What I'm looking at - New Home Sales, sharp pullback, oversold breadth, safe haven sentiment
Here’s what I’m looking at:
New Home Sales
It's important to not forget the bigger picture during stock market pullbacks/corrections such as the one we're experiencing right now. While our prediction that the S&P would make a pullback/correction was correct (the S&P has fallen below the level when we started these predictions), the bigger picture isn't that gloomy. Housing, a key leading sector of the U.S. economy, continues to improve. New Home Sales has risen almost 40% since its low in 2018:
When New Home Sales jumped out of a slump (i.e. New Home Sales slumped in 2018), the S&P's returns over the next year were uniformly positive.
Price Pattern
As Ryan Detrick noted, the S&P has fallen 5 days in a row from an all-time high.
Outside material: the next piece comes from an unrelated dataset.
another form does, whose layer wasn't calculated, the precursor has no rate. A layer is full by our own cut-off on what a further molecule gains, and a missing molecule's site is as it was before the inhibitor came. Further bonds, cross-links and reactions of a molecule's leftover ligands are left out, and only a few sorts of loss were searched.", "the_inhibitor's_fate": {"W(110)": {"note": "These leave out its decomposition, which has no calculated rate.", "r²SCAN+rVV10": ["stays unless it decomposes", "stays unless it decomposes", "stays unless it decomposes"], "rev-vdW-DF2": ["stays unless it decomposes", "stays unless it decomposes", "stays unless it decomposes"], "optB88-vdW": ["stays unless it decomposes", "stays unless it decomposes", "stays unless it decomposes"]}, "Si₃N₄": {"r²SCAN+rVV10": ["reacts too slowly to stay", "reacts too slowly to stay", "reacts too slowly to stay"], "rev-vdW-DF2": ["reacts too slowly to stay", "reacts too slowly to stay", "reacts too slowly to stay"], "optB88-vdW": ["reacts too slowly to stay", "reacts too slowly to stay", "reacts too slowly to stay"], "HSE06-D3(BJ)": ["reacts too slowly to stay", "reacts too slowly to stay", "reacts too slowly to stay"], "ωB97M-V": ["reacts too slowly to stay", "reacts too slowly to stay", "reacts too slowly to stay"]}}, "log10_of_the_precursor's_uptake_on_W(110)_over_that_on_Si₃N₄": {"without the inhibitor": {"r²SCAN+rVV10": [3.4, 3.9, 4.6], "rev-vdW-DF2": [5.4, 6.0, 6.5], "optB88-vdW": [3.2, 3.8, 4.5], "spread": [2.2, 2.2, 2.0]}, "with a full layer wherever the inhibitor stays": {"r²SCAN+rVV10": [-10.0, -9.1, -8.1], "rev-vdW-DF2": [-9.9, -8.6, -7.6], "optB88-vdW": [-8.4, -7.8, -7.0], "spread": [1.6, 1.3, 1.1]}, "with one molecule missing from each such layer": {"r²SCAN+rVV10": [3.4, 3.9, 4.6], "rev-vdW-DF2": [5.4, 6.0, 6.5], "optB88-vdW": [3.2, 3.8, 4.5], "spread": [2.2, 2.2, 2.0]}}, "at_250_C": {"the inhibitor": "By r²SCAN+rVV10, on W(110) the inhibitor stays unless it decomposes, and on Si₃N₄ it reacts too slowly to stay. On W(110) H₂O removes a better-held molecule of the layer in about 10^1 s (C₅H₁₄NSi* + H₂O → SiMe₃(NMe₂) + OH*, +0.4 eV), which may only thin it, as it's crowded. What that leaves can differ from the calculated gap. On W(110) no rate is given for the layer's loss by heat.", "without the inhibitor": "By r²SCAN+rVV10, on W(110) the precursor binds by 3.9 eV and stays, and is assumed to be taken up at every collision, which is an upper limit, as any barrier on its way in is left out. On Si₃N₄ the precursor is taken up by reacting (N–H* + HfCp(OMe)₃ → N–Hf(C₅H₅)(OMe)₂* + MeOH), at about 10^0 s⁻¹. Its calculated uptake is at least tenfold faster on W(110) by all 3 methods. It's over 1 s⁻¹ on both by r²SCAN+rVV10 and optB88-vdW.", "with a full layer wherever the inhibitor stays": "By r²SCAN+rVV10, on W(110) the precursor is taken up by reacting (HfCp(OMe)₃ → C₈H₁₃HfO₃* + H*, by C–H scission), at about 10^-9 s⁻¹. On W(110) the inhibitors move aside by up to 2.6 Å, with no barrier calculated for that, so the layer may block more than this. On W(110) some sorts of reaction weren't searched, and could be faster. On Si₃N₄ the precursor is taken up by reacting (N–H* + HfCp(OMe)₃ → N–Hf(C₅H₅)(OMe)₂* + MeOH), at about 10^0 s⁻¹. Its calculated uptake is at least tenfold faster on Si₃N₄ by all 3 methods.", "with one molecule missing from each such layer": "By r²SCAN+rVV10, on W(110) the precursor binds by 3.2 eV and stays, and is assumed to be taken up at every collision, which is an upper limit, as any barrier on its way in is left out. On Si₃N₄ the precursor is taken up by reacting (N–H* + HfCp(OMe)₃ → N–Hf(C₅H₅)(OMe)₂* + MeOH), at about 10^0 s⁻¹. Its calculated uptake is at least tenfold faster on W(110) by all 3 methods. It's over 1 s⁻¹ on both by r²SCAN+rVV10 and optB88-vdW."}}, "run_times": {"about": "Measured hours of all the calculations that this pair draws on, most of which other records share. A card is a GPU.", "programs": ["dft", "dft", "PET-MAD-S 1.6.0", "simple-dftd3 1.7"], "r²SCAN+rVV10": {"core_hours": 1601.62, "card_hours": 0.08}, "rev-vdW-DF2": {"core_hours": 114.51}, "optB88-vdW": {"core_hours": 153.2}, "HSE06-D3(BJ)": {"core_hours": 24.62, "card_hours": 0.03}, "ωB97M-V": {"core_hours": 32.78, "card_hours": 0.07}, "searches, and other runs": {"core_hours": 461.74, "card_hours": 0.2}}}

[1.963653, 6.12565, 18.254434], [3.908107, 7.920803, 19.186442], [0.019116, 5.288797, 20.012759], [3.888883, 5.938032, 0.93923], [5.805533, 7.71499, 1.826266], [5.847007, 5.060518, 2.749446], [3.891346, 6.721652, 3.596596], [3.894321, 4.095719, 4.494673], [3.903012, 7.279003, 14.234626], [5.857892, 8.998418, 13.633586], [1.955402, 6.336054, 12.650841], [3.901591, 8.128773, 11.74208], [3.901771, 5.505896, 10.880611], [1.962024, 7.257829, 10.011576], [3.90003, 9.021264, 9.121403], [3.899265, 6.374352, 8.198758], [5.834739, 8.141249, 7.361361], [2.134182, 5.55888, 6.131358], [3.896972, 7.40433, 5.887495], [3.914166, 1.126955, 15.439493], [5.871813, 2.708958, 16.667469], [3.916239, 4.424353, 17.251909], [3.914128, 1.748267, 18.236697], [5.87384, 3.545806, 19.155816], [1.966192, 0.916551, 20.005577], [5.833478, 1.553868, 0.864996], [-0.018186, 3.345205, 1.782385], [-0.017082, 0.68671, 2.694143], [5.863833, 2.383301, 3.378713], [5.823459, 8.608633, 4.600849], [5.859527, 2.921273, 14.207882], [-0.004793, 4.635851, 13.604], [3.90327, 1.976072, 12.653029], [5.852224, 3.771566, 11.705919], [5.847332, 1.134323, 10.927932], [3.901, 2.893959, 9.99717], [5.846151, 4.657738, 9.056362], [5.869954, 1.992364, 8.311887], [-0.010166, 3.866857, 7.356132], [3.897291, 1.129003, 6.316775], [5.907918, 2.846543, 5.827858], [5.869609, 5.493227, 15.447645], [0.006745, 7.080323, 16.687201], [5.870948, 8.79225, 17.267817], [5.873392, 6.121812, 18.26267], [0.0237, 7.920268, 19.184745], [3.913968, 5.288711, 20.011613], [-0.019311, 5.938549, 0.893691], [1.974419, 7.714967, 1.826201], [1.93542, 5.060893, 2.749619], [-0.017577, 6.82415, 3.374093], [-0.013113, 4.322383, 4.552712], [-0.003537, 7.27859, 14.224555], [1.951989, 9.000996, 13.636994], [5.850855, 6.336597, 12.65101], [-0.005486, 8.124802, 11.737228], [-0.007129, 5.506866, 10.889559], [5.839397, 7.257892, 10.011358], [-0.008109, 9.006728, 9.143293], [-0.008368, 6.390106, 8.307044], [1.961682, 8.141662, 7.36185], [5.659715, 5.558811, 6.128327], [-0.010665, 7.121313, 5.827203]]}}, {"cell": "Σ5(210) tilt boundary with one Mo", "site": "in place of one Pd, 0.4 Å from site 2, 9 neighbours at 2.38–2.65 Å and the next at 3.46", "energy_from_the_grain_eV": -0.434, "k_mesh": [4, 4, 2], "energy_eV": -612719.505665413, "stress_GPa": [[2.3325, -0.0066, 0.0675], [-0.0066, 2.0758, 0.3825], [0.0675, 0.3825, 0.0439]], "total_site_moment_bohr_magnetons": 0.0, "start_made_by": "relaxation in the learned potential PET-OMat", "start_angstrom": {"symbols": ["Pd", "Pd", "Pd", "Pd", "Pd", "Pd", "Pd", "Pd", "Pd", "Pd", "Pd", "Pd", "Pd", "Pd", "Pd", "Pd", "Pd", "Pd", "Pd", "Pd", "Pd", "Pd", "Pd", "Pd", "Pd", "Pd", "Pd", "Pd", "Pd", "Pd", "Pd", "Pd", "Pd", "Pd", "Pd", "Pd", "Pd", "Pd", "Pd", "Pd", "Pd", "Pd", "Pd", "Pd", "Pd", "Pd", "Pd", "Pd", "Pd", "Pd", "Pd", "Pd", "Pd", "Pd", "Pd", "Pd", "Pd", "Pd", "Pd", "Pd", "Pd", "Pd", "Pd", "Pd", "Pd", "Pd", "Pd", "Mo", "Pd", "Pd", "Pd", "Pd", "Pd", "Pd", "Pd", "Pd", "Pd", "Pd", "Pd", "Pd", "Pd", "Pd", "Pd", "Pd", "Pd", "Pd", "Pd", "Pd"], "cell": [[7.8162, 0.0, 0.0], [0.0, 8.738777, 0.0], [-1.921483, 1.092347, 19.982565]], "positions": [[0.003995, 1.298483, 15.380876], [2.008813, 2.656126, 16.686361], [0.00587, 4.378744, 17.231615], [0.007422, 1.742834, 18.225009], [1.97569, 3.528069, 19.171057], [5.879329, 0.876758, 19.954187], [1.932173, 1.53797, 0.869747], [3.877951, 3.342729, 1.805212], [3.88628, 0.683535, 2.710805], [1.933929, 2.409036, 3.375378], [1.940414, 8.653759, 4.563764], [1.970083, 2.991336, 14.231977], [3.906928, 4.690704, 13.587537], [-0.002051, 2.036392, 12.648598], [1.943711, 3.805244, 11.724331], [1.944281, 1.155678, 10.914596], [-0.004751, 2.900083, 10.006453], [1.947564, 4.641564, 9.106], [1.948753, 1.993466, 8.300186], [3.900793, 3.784203, 7.373121], [-0.009739, 1.101017, 6.363574], [1.943857, 2.812802, 5.809468], [1.920486, 5.55486, 15.481275], [3.914016, 7.093275, 16.667303], [1.793907, 8.67518, 17.064349], [1.945274, 6.103753, 18.22734], [3.918297, 7.878881, 19.147878], [0.010229, 5.251525, 20.008708], [3.878705, 5.911574, 0.877967], [5.841024, 7.709668, 1.763836], [5.842316, 5.060314, 2.737119], [3.889318, 6.796998, 3.374602], [3.893506, 4.290274, 4.567407], [3.906345, 7.307179, 14.218549], [5.859022, 9.057673, 13.620609], [1.914983, 6.394472, 12.685156], [3.904714, 8.162404, 11.739599], [3.904146, 5.535413, 10.913241], [1.939468, 7.269497, 10.029296], [3.90271, 9.004969, 9.120325], [3.901869, 6.367329, 8.307587], [5.853924, 8.150884, 7.378307], [1.944225, 5.472492, 6.361521], [3.897978, 7.182166, 5.814293], [3.910759, 1.098239, 15.441004], [5.820927, 2.654424, 16.685743], [3.915616, 4.410733, 17.274483], [3.916827, 1.658817, 18.228359], [5.859802, 3.52859, 19.170749], [1.957437, 0.87683, 19.953276], [5.840718, 1.538027, 0.867562], [-0.011797, 3.342311, 1.805378], [-0.017347, 0.683345, 2.712168], [5.841588, 2.410374, 3.367919], [5.845987, 8.652125, 4.555608], [5.842736, 2.990645, 14.231946], [-0.001427, 4.697818, 13.63708], [3.905551, 2.023872, 12.64948], [5.866003, 3.804814, 11.724618], [5.864147, 1.15602, 10.91457], [3.903443, 2.901612, 10.013181], [5.856905, 4.641639, 9.106809], [5.854351, 1.993827, 8.29888], [-0.009344, 3.782188, 7.370447], [3.898177, 1.100514, 6.366803], [5.850833, 2.809779, 5.804904], [5.903318, 5.555571, 15.481784], [0.008147, 6.848302, 16.753361], [6.036853, 8.673655, 17.062517], [5.887834, 6.105042, 18.226991], [0.009229, 7.879548, 19.081657], [3.918486, 5.263649, 20.021406], [-0.014231, 5.910949, 0.87763], [1.933348, 7.705706, 1.762907], [1.934704, 5.064404, 2.743111], [-0.021958, 6.796335, 3.37237], [-0.015482, 4.289538, 4.566521], [-0.001945, 7.402398, 14.428878], [1.954836, 9.057581, 13.621548], [5.896121, 6.394235, 12.685395], [-0.00332, 8.162818, 11.784201], [-0.004137, 5.528777, 10.910469], [5.866885, 7.269694, 10.029785], [-0.006146, 9.006556, 9.11384], [-0.006956, 6.364878, 8.298443], [1.945634, 8.150556, 7.379472], [5.852533, 5.47122, 6.360235], [-0.011117, 7.18359, 5.809883]]}, "relaxed_by_dft_angstrom": {"symbols": ["Pd", "Pd", "Pd", "Pd", "Pd", "Pd", "Pd", "Pd", "Pd", "Pd", "Pd", "Pd", "Pd", "Pd", "Pd", "Pd", "Pd", "Pd", "Pd", "Pd", "Pd", "Pd", "Pd", "Pd", "Pd", "Pd", "Pd", "Pd", "Pd", "Pd", "Pd", "Pd", "Pd", "Pd", "Pd", "Pd", "Pd", "Pd", "Pd", "Pd", "Pd", "Pd", "Pd", "Pd", "Pd", "Pd", "Pd", "Pd", "Pd", "Pd", "Pd", "Pd", "Pd", "Pd", "Pd", "Pd", "Pd", "Pd", "Pd", "Pd", "Pd", "Pd", "Pd", "Pd", "Pd", "Pd", "Pd", "Mo", "Pd", "Pd", "Pd", "Pd", "Pd", "Pd", "Pd", "Pd", "Pd", "Pd", "Pd", "Pd", "Pd", "Pd", "Pd", "Pd", "Pd", "Pd", "Pd", "Pd"],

The pace of this pullback/correction has been rapid, which isn't surprising given the extreme sentiment readings we'd been covering over the past few weeks/months. With that being said, it isn't very common to see such sharp pullbacks. Historically, this was slightly more bullish than random for the S&P over the next 3 months:
With that being said, there's no guarantee where the market's short term bottom is. The short term is always extremely hard to predict (although "predictions" tend to be perfect with 20/20 hindsight bias!). Fewer than 50% of the S&P 500's members are above their 200 day averages for the first time in more than a year:
When such long uptrends were broken, the S&P often faced weakness over the next week:
Here's the risk:reward table:
Breadth
Wednesday's selling pushed more than 37% of the S&P 1500's members into oversold territory (defined as RSI < 30). When there was such widespread selling in the past, the S&P's short term returns varied significantly. Some cases saw the S&P rebound immediately, whereas other cases saw the S&P fall even more in the short term. But this was mostly bullish from a 3-12 month forward perspective:
Sentiment
Our proxy for the CNN Fear Greed Index is now at 7, even though the S&P is still above its 200 day moving average. This usually led to a bounce for the S&P over the next month:
Safe haven
And lastly, the stock market's selloff has led to investors and traders charging headlong into bonds, pushing Bond Optix to 75. When investors were this optimistic towards bonds in the past, it wasn't a guarantee that bonds would drop immediately. But on a 6 month forward time frame, bonds' performance was worse than random:
How I allocate my assets
Instead of sharing how I manage my own trading portfolio, here's how I allocate all my assets for the sake of full transparency. Some of these percentages are approximate, particularly for private assets (since private assets don't have a value on a day to day basis).
- 40% emerging market real estate.
- 20% trading portfolio. My trading portfolio is allocated 50% in the Macro Index Model and 50% in the Simple Trading Model With Fundamentals. Right now I am 25% long stocks and 75% long bonds.
- 20% is a buy and hold position for the S&P 500 which I won't sell unless I see better opportunities in private markets. This IS NOT a trading position - here I care about the earnings yield. I expect this portion of the portfolio to see weak returns over the next 5-10 years given that valuations are high (and hence earnings yields are low).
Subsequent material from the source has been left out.